Things You Didn’t Know About St. Patrick’s Day
Irish or not, it's time for shenanigans over pints o'Guinness!
by Jaime Perez-Rubio | March 17, 2016
St. Patrick is the patron saint of Ireland making St.Patty’s day – as the Irish like to call it – a very special day for them. It’s actually a Christian feast day that is supposed to be observed by a bunch of churches – including the Catholic Church. Although one would associate religious activities with prayer and peace, this feast day actually involves parades, parties, drinks, and more drinks. Lenten restrictions for drinking and eating are lifted on this.

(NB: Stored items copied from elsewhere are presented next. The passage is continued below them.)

First-principles data

zirconium cobalt platinum silicide (Zr₂CoPtSi₂) (space group C2/m) | LDA (VWN) | calculated energy band gap 0.0 eV
Zr-Ru compound Zr₄Ru (space group R3̄m) | SevenNet-0 (machine-learned potential) (remark: doubtful: it relaxed to a cell whose proportions differ from the given one's by over 8%) | ΔE_f -0.2 eV per atom
magnesium gallium tin oxide (MgGa₂SnO₆) (space group R3) | HSE06 | energy at which optical absorption first reaches 10 per micrometre 5.214 eV | optical reflectance for 589 nm light 9.407 % | real part of the complex refractive index at 589 nm 1.885 | absorption index k at 589 nm 0.000 | real part of the complex refractive index at 193 nm 2.132 | absorption index k at 193 nm 0.304
Mg-Sn-Bi compound MgSn₂Bi₂ (space group R3̄m) | PET-MAD-S 1.6 (machine-learned potential) | average volume per atom 30 Å³/atom
C₄Br₄S₃ (space group P1̄), (010) plane strained biaxially by +0.75% | rVV10 (remark: doubtful) | hole effective mass (harmonic mean over directions) 2.545 mₑ
Pd-Cd compound PdCd₂ (space group C2/m) | PBEsol | average volume per atom 18 Å³/atom
CdSe (cadmium selenide) (space group R3̄m), with the lattice vectors of CdTe | r2SCAN+D3(BJ) | hole effective mass (harmonic mean over directions) 1.161 mₑ | single-crystal elastic constant C11 48.42 GPa | single-crystal elastic constant C12 17.34 GPa | single-crystal elastic constant C13 -2.57 GPa | single-crystal elastic constant C33 -0.74 GPa; vs experiment: unstrained CdSe (P63mc): hole mass = 0.6 m_e (density-of-states)
Li-Mg-Sn compound Li₂MgSn (space group F4̄3m) | LDA | ΔE_f -0.4 eV per atom
C10H12Cl2AgN4O2 (space group P-1), at 3 GPa | LDA (remark: doubtful: the average over energy may be far from the value at the Fermi level itself, and can even change the other way) | density of states within about 0.4 eV of the Fermi energy 0.087 states/eV per atom
zinc gallium tin antimonide (ZnGaSnSb₃) (space group Imm2) | BEEF-vdW | ΔE_f -0.1 eV per atom
LuCuO3 (space group Pbcm) | r2SCAN+D4 | calculated minimum direct energy gap 1.234 eV
C₃₂H₂₂CuN₈O₄S₄ (space group P1), at a pressure of 2 GPa | rVV10+SOC (remark: doubtful: the gap is so narrow that the bands may be inverted) | hole effective mass (harmonic mean over directions) 2.091 mₑ
Pd-Ga compound PdGa₆ (space group P4/mmm) | SevenNet-l3i5 (machine-learned potential) (remark: doubtful: it relaxed to a cell whose proportions differ from the given one's by over 8%) | lowest ω_opt(Γ) (< 0 if imaginary) -45.68 cm-1
Au12Zn3Sn (space group P4/mmm) | LDA | density of states within about 0.4 eV of the Fermi energy 0.337 states/eV per atom
InAl₂PSb₂ (space group Cm) | r²SCAN | hole effective mass (harmonic mean over directions) 0.389 mₑ
scandium manganese phosphide (ScMn₂P₂) (space group I4/mmm) | optPBE-vdW | calculated energy band gap 0.0 eV
Fe3Ir13 (space group Amm2) | PET-OMat-S (machine-learned potential) | lowest ω_opt(Γ) (< 0 if imaginary) 84.43 cm-1
yttrium antimonide (YSb₂) (space group P4/nmm) | PBEsol | ΔE_f -0.7 eV per atom
Co-Ag-Cu compound Co₃Ag₃Cu (space group Cm) | EAM (force field) (remark: without LO-TO splitting) | highest optical phonon frequency at Γ 259 cm-1
scandium bismuth oxide (ScBiO₄) (space group Cmmm) | SCAN | calculated energy band gap 0.6 eV
calcium vanadium chromium fluoride (Ca₂VCrF₁₀) (space group P1̄), at a pressure of 6 GPa | HSE06 | calculated energy band gap 3.7 eV
Cu3SbSe4 (space group I-42m), +2% uniaxial strain along [001] | optB88-vdW | calculated energy band gap 0.0 eV; vs experiment: unstrained Cu3SbSe4 (I-42m): band gap = 0.31 eV (300 K, reported gaps scatter widely, probably defects, absorption)
Mn7Ru (space group I4/mmm), on the lattice of V7Ru | LDA (VWN) | calculated energy band gap 0.0 eV
HfTiMn2Cu8Ga4 (space group I4/mmm) | r²SCAN | average volume per atom 13 Å³/atom
U₃O₈ (triuranium octoxide) (space group Cmmm), (010) plane strained biaxially by +2.25% | r²SCAN | highest spin magnetic moment among all atomic sites 0.778 Bohr magnetons | strain-induced change in total energy 66.47 meV atom⁻¹ | average in-plane stress (tensile positive) 10.10 GPa
zirconium chromium nickel telluride (ZrCrNi₄Te₆) (space group Pm), with the lattice vectors of ZrTiNi₄Te₆ | HSE06 (remark: doubtful) | highest spin magnetic moment among all atomic sites 3.448 Bohr magnetons
TiWS₂Se₂ (space group P3̄m1), (0001) plane strained biaxially by +1% | HISS | calculated energy band gap 0.0 eV
Ga5P2As2Sb (space group C2) | LDA (remark: doubtful: it includes the strain energy of another functional's geometry) | ΔE_f -0.3 eV per atom
Sc-Pd-Ni compound ScPd₂Ni (space group P4/mmm), spin polarization neglected | LDA (remark: doubtful: it includes the strain energy of another functional's geometry) | E − E(FM start) -0.44 meV per Ni atom
Al₆N₄PAs (space group P3m1) | SevenNet-0 (machine-learned potential) (remark: doubtful: it relaxed to a cell whose proportions differ from the given one's by over 8%) | average volume per atom 13 Å³/atom
manganese cobalt indium nitride (MnCo₂InN) (space group P4/mmm), ε_[001] = -1.6%, uniaxial | r²SCAN | magnetic moment 1.0 μ_B/atom
strontium ruthenium sulfide (Sr₂RuS₄) (space group I4/mmm), at a pressure of 4 GPa | LDA | density of states within about 0.2 eV of the Fermi energy 0.659 states/eV per atom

Sort of like a square version of Rio carnival but with shamrocks hats and bagpipes instead of feathers and g-string sambas. Outside of that, here are a few more things you may want to know about St. Patrick’s feast.
The First Ever St. Patrick’s Day Parade took Place in New York City in the 1762.
The first ever St. Patrick’s Day Parade was actually held in New York City – not in Ireland. Due to a vast migration of Irish people to the United States, the annual celebration became widespread and is now celebrated in various parts of the world – primarily for the alcohol abuse.
Blue was the Original Color Associated with St. Patrick – not Green.
Green is the color that most people will associate Ireland with, but what they might not know is that blue was considered its national colors for many years – especially during the time of St. Patrick. The use of green during St. Patrick’s Day began during the Irish Revolution in 1978, when the clover was used as a national symbol. The color blue is still deeply rooted in Ireland though, and up until today, the Irish Presidential Standard remains blue.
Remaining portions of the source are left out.